Hillary Rodham Clinton addresses an awards gala at the Kennedy Center in… (Nicholas Kamm, AFP/Getty…)
WASHINGTON — — Hillary Rodham Clinton returned to the public stage Tuesday night for the opening scene in what many expect to be a carefully plotted performance concluding with another presidential try.
The high-profile venue: the Kennedy Center in the nation's capital. Several dozen mostly student-age supporters of a Clinton presidential run rallied outside, brandishing blue-and-white "I'm Ready for Hillary" placards. But the event inside was strictly nonpartisan: an awards gala for an international women's rights organization that Clinton had helped create.
For Clinton, the engagement marked her reemergence in public since she left her job as secretary of State two months ago. The audience of several thousand included former campaign aides and supporters, as well as colleagues from the Bill Clinton and Obama administrations. She called it "a little bit like a family reunion."
"Looking around this room, I know that it's filled with friends and colleagues and advocates and extraordinary women and men who understand the importance of this work. Many of us have worked and traveled together for decades. We've shared struggles and successes and even some foxholes over the years," she said, setting off a ripple of laughter.
She made no allusion to her future, instead focusing on familiar themes from her work on women's issues.
She was joined at the event by Vice President Joe Biden, whose own moves are being viewed as a possible lead-up to a 2016 bid. Most Democrats consider it unlikely that both would run, with Biden likely to do so only if Clinton doesn't.
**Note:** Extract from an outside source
| formula | space group | method | largest atomic spin magnetic moment [Bohr magnetons] |
|---|---|---|---|
| orthorhombic cesium manganese tin fluoride CsMnSnF₇ | Cmcm, #63 | PBE+U | 4.690 |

Clinton congratulated Biden on Congress' recent renewal of the Violence Against Women Act, which Biden helped craft as a senator. The vice president returned the compliment, calling her service as secretary of State "magnificent."
"There's no woman like Hillary Clinton, and that's a fact," he said, to enthusiastic applause and cheers.
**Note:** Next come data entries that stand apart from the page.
r2SCAN-L predicts that manganese substituting for germanium in spinel nickel orthogermanate (1/8 substitution) has a total spin moment ms of the cell of 33 μ_B and a largest on-site spin moment of 1.606 μ_B.
LDA+U predicts that antimony substituting for platinum in a sheet of MnPt3O8 (1/9 substitution) has a total spin moment ms of the cell of 10 μ_B and a largest on-site spin moment of 3.542 μ_B.
PBEsol gives molybdenum at a substitutional site (site 3 of 3) in open-framework elemental silicon (Si24) (1/36 substitution) a total spin moment ms of the cell of 2 μ_B and a largest on-site spin moment of 1.225 μ_B.
PBEsol gives germanium substituting for aluminum in D03-ordered triiron aluminide (1/8 substitution) (remark: doubtful) a total spin moment ms of the cell of 45.65 μ_B.
LDA gives a neutral In vacancy (site 6 of 7) in In7As3Sb4 [Cm] (42-atom cell) (remark: doubtful) a total spin moment ms of the cell of 0.000 μ_B and a largest on-site spin moment of 0.000 μ_B.
HSE06 predicts that arsenic substituting for selenium (site 2 of 4) in FeSb2Se4 [P-1, No. 2] (1/16 substitution) (remark: not the ground state) has a total spin moment ms of the cell of 11.02 μ_B and a largest on-site spin moment of 3.460 μ_B.
r²SCAN gives gallium substituting for vanadium in trirutile Ta2VO6 (1/4 substitution) (remark: not the ground state; doubtful: the moment doesn't fit the electron count, so bands are partly filled on this k-mesh) a total spin moment ms of the cell of 9.322 μ_B and a largest on-site spin moment of 2.187 μ_B.
r²SCAN predicts that cadmium substituting for aluminum (4-fold site) in brownmillerite-type C2A (1/8 substitution) (remark: doubtful: the moment doesn't fit the electron count, so bands are partly filled on this k-mesh) has a total spin moment ms of the cell of 0.778 μ_B and a largest on-site spin moment of 0.143 μ_B.
r²SCAN predicts that a neutral O vacancy (site 1 of 2) in TaO2F [Imma] (32-atom cell) (remark: doubtful: the moment doesn't fit the electron count, so bands are partly filled on this k-mesh) has a total spin moment ms of the cell of 1.113 μ_B and a largest on-site spin moment of 0.080 μ_B.
MGGAC gives a neutral manganese vacancy in MoMnF5 [C2/c, No. 15] (28-site supercell) a total spin moment ms of the cell of 5.005 μ_B and a largest on-site spin moment of 4.619 μ_B.
AM05 predicts that neutral hydrogen in an interstitial position in RbTlS [R3m, No. 160] (36-site supercell) (remark: doubtful: the moment doesn't fit the electron count, so bands are partly filled on this k-mesh) has a total spin moment ms of the cell of 0.788 μ_B and a largest on-site spin moment of 0.289 μ_B.
PBEsol predicts that palladium substituting for ruthenium in RuTlF6 [R-3, No. 148] (1/4 substitution) has a total spin moment ms of the cell of 8 μ_B and a largest on-site spin moment of 1.637 μ_B.
LDA gives sulfur substituting for tellurium (site 4 of 4) in Mo3VSe4Te4 [P3m1, No. 156] (25% S doping) (remark: doubtful: the moment doesn't fit the electron count, so bands are partly filled on this k-mesh) a total spin moment ms of the cell of 0.766 μ_B and a largest on-site spin moment of 0.667 μ_B.
r2SCAN+rVV10 predicts that a neutral palladium-on-iron antisite in Fe2Pd6Au [Fmmm, No. 69] (27-site supercell) (remark: doubtful) has a total spin moment ms of the cell of 23.14 μ_B.
r²SCAN gives Sn substituting for Mo in ZnMoO4 [P2/c] (1 in 4) a total spin moment ms of the cell of 2 μ_B and a largest on-site spin moment of 0.733 μ_B.
mBEEF predicts that a neutral nitrogen vacancy (site 1 of 4) in Mg2SnSiN4 [P2_1, No. 4] (32-site supercell) has a total spin moment ms of the cell of 1 μ_B and a largest on-site spin moment of 0.170 μ_B.
LDA gives a neutral sulfur-on-bromine antisite in a sheet of ZrSHBr (48-site supercell) a total spin moment ms of the cell of 0.968 μ_B and a largest on-site spin moment of 0.071 μ_B.
r²SCAN gives Pt substituting for Fe in MnZnFe4O8 [F-43m] (1 in 8) a total spin moment ms of the cell of 44 μ_B and a largest on-site spin moment of 4.239 μ_B.
MS-B86bl gives silicon substituting for nitrogen (6-fold site) in CaTiN2 [Pmmn, No. 59] (1/16 substitution) a total spin moment ms of the cell of 1 μ_B and a largest on-site spin moment of 0.203 μ_B.
OFR2 predicts that rhenium substituting for tungsten in wolframite-type magnesium wolframate (1/4 substitution) has a total spin moment ms of the cell of 1 μ_B.
r²SCAN gives titanium substituting for iron in epsilon-iron monosilicide [P2_13, No. 198] (1/16 substitution) a total spin moment ms of the cell of 10.04 μ_B and a largest on-site spin moment of 1.654 μ_B.
HSEsol gives Sn substituting for Ti (site 1 of 3) in Ti3CrCN3 [R3m] (8.33% Sn) a total spin moment ms of the cell of 9.017 μ_B and a largest on-site spin moment of 2.423 μ_B.
CAM-B3LYP predicts that a neutral zinc vacancy (site 1 of 2) in CdZn2O3 [P2_1, No. 4] (24-site supercell) has a total spin moment ms of the cell of 2 μ_B.
AM05 predicts that a neutral nitrogen-on-carbon antisite in Al4CN2O [I-42m, No. 121] (40-site supercell) (remark: doubtful) has a total spin moment ms of the cell of 0.397 μ_B and a largest on-site spin moment of 0.003 μ_B.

Biden's remarks included a vigorous defense of the need to make women's rights an integral part of U.S. foreign policy. "Too many times in the past we have been cowed by the notion that we do not interfere with other cultures and their practices, particularly when it comes to gender. Those days are over," he said.
In Democratic circles, the assumption is that Clinton will be a candidate as long as she is healthy. Early polls suggest that she might be the most formidable nonincumbent to seek the Democratic nomination in the modern era.
Clinton has yet to say what her plans are. Her husband, former President Clinton, has said he doesn't know what she will do.
But her decision to endorse same-sex marriage last month was widely viewed as a clue. In typical Hillary Clinton fashion, it came out of the blue in a five-minute videotaped statement posted online by a gay rights organization, without advance notice. Her first presidential run launched similarly, with the surprise release of an online video after years of anticipation and speculation.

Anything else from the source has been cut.